Some labeling slant: While David McIntosh is “the president of the Club for Growth, a conservative free-market advocacy group,” Christine Owens is merely “the executive director of the National Employment Law Project, called the proposed cuts to the Labor Department a “draconian” budget that “is virtually a complete breach of faith with America’s workers.”

More unlabeled liberal groups that were quoted in baleful terms: Amnesty International, The Union of Concerned Scientists, The American Library Association, and the American Federation of Teachers.

Also underlining the “hard line” were reporters Matt Flegenheimer and Alan Rappeport with hostile labeling of Trump budget director Mick Mulvaney in Friday's “A Longtime Fiscal Hawk Now Has to  Sell Spending – Budget Chief Presides Over a Plan He Once Might Have Opposed.”

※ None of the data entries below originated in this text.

Calculated properties

[r2SCAN+rVV10] trigonal MoHg2P2S2 (#156): volume = 21.1 Å³ per atom
[r²SCAN] orthorhombic ThRhH5 (#26): net magnetic moment = 0.00 μB per atom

1. Ag1 Ba1 Ga1 Zn2 in Imm2, No. 44, at a pressure of 2 GPa: PBEsol (remark: without LO-TO splitting) highest zone-center phonon 188 cm-1
2. NbW3 in P4/mmm: PET-OMAD-S (machine-learned potential) shear modulus (Hill average) 97.82 GPa, Young's modulus (Hill average) 260.5 GPa, elastic constant C11 386.5 GPa, elastic constant C12 195.3 GPa, elastic constant C13 190.9 GPa, elastic constant C33 391.9 GPa
3. SrMn2Sn2 in I4/mmm: PBEsol formation energy -0.1 eV/atom
4. N1 Ru2 in P63/mmc, No. 194: HSE06 formation energy 0.5 eV/atom
5. S1 Se1 Zr3 in Cmcm, No. 63: rev-vdW-DF2 (remark: doubtful: it includes the strain energy of another functional's geometry) formation energy -1.2 eV/atom
6. Ba1 Mg1 Te2 in Cmcm, No. 63: HSE06 volume 37 Å³/atom
7. Mg4ZnO5 in I4/mmm: HSE06 calculated band gap 4.6 eV
8. Mo1 V4 W1 in F-43m, No. 216: AM05 density of states within about 0.2 eV of the Fermi level 0.568 states/eV per atom
9. Mg2CdN2 in C2/m: HSE06 volume 15 Å³/atom
10. Al1 Ga1 In2 Sb4 in P-4m2, No. 115: r2SCAN volume 32 Å³/atom
11. rutile GeO2, under uniaxial strain of -2% in the [110] direction: r2SCAN mean transverse strain 0.242 %
12. Nb3CrC4 in Pm-3m, +1% biaxial strain in the (001) plane: r2SCAN calculated band gap 0.0 eV
13. Ba1 Hf1 P2 in R-3m, No. 166: LDA calculated band gap 0.0 eV
14. Ga1 Pt5 in Cmmm, No. 65: r²SCAN+rVV10 calculated band gap 0.0 eV
15. Al9 Pt2 Sr1 in P6/mmm, No. 191, with the lattice vectors of SrCo2Al9: r2SCAN density of states within about 0.4 eV of the Fermi level 0.328 states/eV per atom
16. zinc-blende GaSb: r2SCAN calculated band gap 0.4 eV [measured: band gap = 0.7 eV (cubic, 300 K)]
17. Ti2TaCu3 in Pmmm: PBEsol volume 14 Å³/atom
18. Ag2 Al3 Ga3 in R32, No. 155: PET-OMAD-S (machine-learned potential) shear modulus (Hill average) 13.68 GPa, Young's modulus (Hill average) 38.59 GPa, elastic constant C11 90.93 GPa, elastic constant C12 60.53 GPa, elastic constant C13 64.96 GPa, elastic constant C33 84.85 GPa
19. hexagonal close-packed Ti, (10-10)-plane biaxial strain: +2.4%: r2SCAN (remark: without LO-TO splitting) highest zone-center phonon 148 cm-1
20. Al1 Nb2 Sc1 in P4/mmm, No. 123: HISS calculated band gap 0.0 eV
21. Au1 Pt1 Ti1 Zn1 in I-4m2, No. 119: PBEsol Poisson's ratio (Hill average) 0.437
22. In1 Sb2 Sc1 Te6 in R3m, No. 160: r²SCAN+rVV10 volume 32 Å³/atom
23. Cu2CdSiSe4 in Pmn21, +1% uniaxial strain along [010]: SevenNet-l3i5 (machine-learned potential) lowest optical phonon at the zone centre (negative if imaginary) 40.02 cm⁻¹
24. BaCaBiF in P4/nmm: HSEsol calculated band gap 1.5 eV
25. O5 Sb1 Ta1 in P4/n, No. 85: HSE06+BSE refractive index at 589 nm with excitons 2.166
26. Cd2 Hg1 Mn1 S4 in R3m, No. 160: PET-OMat-S (machine-learned potential) (remark: not the ground state) shear modulus (Hill average) 17.20 GPa, Young's modulus (Hill average) 46.61 GPa, elastic constant C11 81.41 GPa, elastic constant C12 41.74 GPa, elastic constant C13 36.55 GPa, elastic constant C33 89.31 GPa
27. Bi1 O1 Sb1 Sr4 in I4mm, No. 107: LDA formation energy -1.8 eV/atom
28. alpha-Sn in Fd-3m, No. 227, under uniaxial strain of -1% in the [110] direction: r2SCAN volume 35 Å³/atom [measured: unstrained Sn (Fd-3m): volume = 34.19 Å³/atom (diffraction)]
29. Ag1 K1 O2 in C2/c, No. 15, +1.5% biaxial strain parallel to (001), zero out-of-plane strain: r²SCAN+D4 (remark: without LO-TO splitting) highest zone-center phonon 594 cm-1
30. Cu1 O3 Ta1 in R-3, No. 148: r2SCAN electron effective mass 2.04 m_e
31. Cl1 Fe1 Na1 O6 in P312, No. 149: PBEsol largest spin moment on one atom 1.567 μB
32. LaAuAl in Imm2, on the lattice of LaZnAl: PBEsol density of states within about 0.4 eV of the Fermi level 0.641 states/eV per atom, Drude plasma energy (mean over directions) 3.155 eV, resistivity times mean free path, ρλ (mean over directions) 20.68 10⁻¹⁶ Ω m²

At the LDA level, the (001) ordered Sn₀.₂Ge₀.₄Si₀.₄ surface [C2/m, #12] (H-terminated 11.0 Å slab) shows an electron affinity of 3.96 eV.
Simulation summary

r2SCAN+rVV10 shifted to the HSE06 gap gives hexagonal MoAt<sub>3</sub> in No. 193 a real part of the refractive index at 589 nm with the electric field perpendicular to c of 3.16 and a refractive index n in the crystallographic c direction at λ = 589 nm of 3.68.
DFT-r2SCAN predicts that rhombohedral YZnPO in No. 166 has an E(VB) − E(VB−1) of 0.00 eV.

First-principles data

According to BLYP, Pt5Ni3 (#65) (nonmagnetic calculation) has a calculated VBM–CBM gap of 0.00 eV. According to r2SCAN, CaGaF5 (#12) has a calculated VBM–CBM gap of 6.90 eV. At the HSE06 level, TaPt4SSe9 (#156) shows a calculated VBM–CBM gap of 0.00 eV. At the LDA level, magnesium hexafluorozirconate (#123) ((001) in-plane biaxial strain of +1.6%) shows a calculated VBM–CBM gap of 0.00 eV. At the PBEsol+DMFT level, rutile chromium dioxide (#136) (remark: not the ground state) shows a calculated VBM–CBM gap of 0.00 eV. According to HSE06, TaCo5Zn4 (#123) (fixed TaPd5Zn4 cell) has a calculated VBM–CBM gap of 0.00 eV. At the HSE06 level, AgHg2GaTe4 (I-4) shows a calculated VBM–CBM gap of 0.46 eV. At the TM level, InZnI3 (C2/m) shows a calculated VBM–CBM gap of 2.66 eV. According to SCAN, K5CuAs2 (#166) has a calculated VBM–CBM gap of 1.04 eV. At the TM level, L21 MnCo2Sn ((111) in-plane biaxial strain of +1.5%) shows a calculated VBM–CBM gap of 0.00 eV. At the SOGGA level, AgCuZnGeTe4 (#82) ((001) in-plane biaxial strain of -2%) shows a calculated VBM–CBM gap of 0.00 eV. According to PBEsol+DMFT, WFe3Si2 (P4/mmm) (at 12 GPa) has a calculated VBM–CBM gap of 0.00 eV. According to HSEsol, ordered CoGa0.75Al0.25 (#166) (under 4.5 GPa) has a calculated VBM–CBM gap of 0.00 eV. At the TM level, LiMgLa2Ir2Si4 (#21) shows a calculated VBM–CBM gap of 0.00 eV. At the HSE06 level, Ga2Al2B3As7 (#160) (under 10 GPa) shows a calculated VBM–CBM gap of 0.92 eV. According to PBEsol, Y4ZnPdAu2Al8 (#8) ([001] axis strained uniaxially by -3%) has a calculated VBM–CBM gap of 0.00 eV.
AgPd4Pt4 (I4/mmm, No. 139) / r2SCAN meta-GGA / density 15.86 g/cm³ / energy above competing phases 31 meV/atom / cohesive energy 4.67 eV/atom / states at Fermi level 1.41 per eV per atom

Simulation summary

## β-Si3N4(0001) with 6.0 NH2 and 6.0 NH per nm², band of the antisymmetric N-H stretch of NH2 bonded to Si (2 modes per cell) at the reacting site after the step N-H* + Hf(NEtMe)4 → N-Hf(NEtMe)3* + HNEtMe, 1.5 nm² cell
r²SCAN+rVV10 results
remark: not checked against measurements; the product may have lower forms
I_IR per cell (E ⊥ surface): 0.3 km/mol

## OH-terminated amorphous SiO2 (4.1 OH nm⁻²), band of the antisymmetric Si-O stretch of O bonded to two Si (the lower in wavenumber of 2 such; one mode per cell) at the reacting site after the step O-H* + O-SiH3* → (O)2SiH2* + H2 (earlier: SiH3(NiPr2) binds at O-H and loses NiPr2 as HNiPr2), 1.5 nm² cell
rev-vdW-DF2 results
remark: not checked against measurements; one small patch, and a learned potential made the glass; the product may have lower forms
I_IR per cell (E ⊥ surface): 19 km/mol

## clean Si(001)-2×1, band of the symmetric Si-H stretch of SiH2 bonded to two Si (one mode per cell) at the reacting site after the step SiH2(g) → SiH2* (at the two atoms of one dimer (bare Si and bare Si)), 2.4 nm² cell
PBEsol results
remark: not checked against measurements; the product may have lower forms; rough, from few k-points
absolute IR intensity A per cell (E ∥ surface, both directions summed): 0.2 km/mol

## (2×1)-reconstructed Ge(100) surface with each dimer atom capped by a single H, band of the Ge-Cl stretch of Cl bonded to Ge (one mode per cell) at the reacting site after the step Ge-H* + HfCl4 → Ge-Cl* + HfHCl3, 1.3 nm² cell
PBEsol results
remark: not checked against measurements; the product may have lower forms; rough, from few k-points
absolute IR intensity A per cell (E ∥ surface, both directions summed): 15 km/mol

## hydroxylated α-Al2O3(0001), with 15.3 bridging OH per nm², band of the symmetric C-H stretch of CH3 bonded to Si (3 modes per cell) at the reacting site after the step O-H* + SiMe3(NMe2) → O-SiMe3* + HNMe2, 1.4 nm² cell
rev-vdW-DF2 results
remark: not checked against measurements; the product may have lower forms
I_IR per cell (E ⊥ surface): 11 km/mol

Making the rounds at the Capitol on a recent evening, Mick Mulvaney, President Trump’s budget director, decided to add an unscheduled stop: a meeting of the House Freedom Caucus, the group of hard-line conservatives that once counted Mr. Mulvaney as a founding member....Those who knew Mr. Mulvaney before he was the nation’s budget guru say that such gestures are typical of a man whose hard-line leanings in Congress belied a collegial style.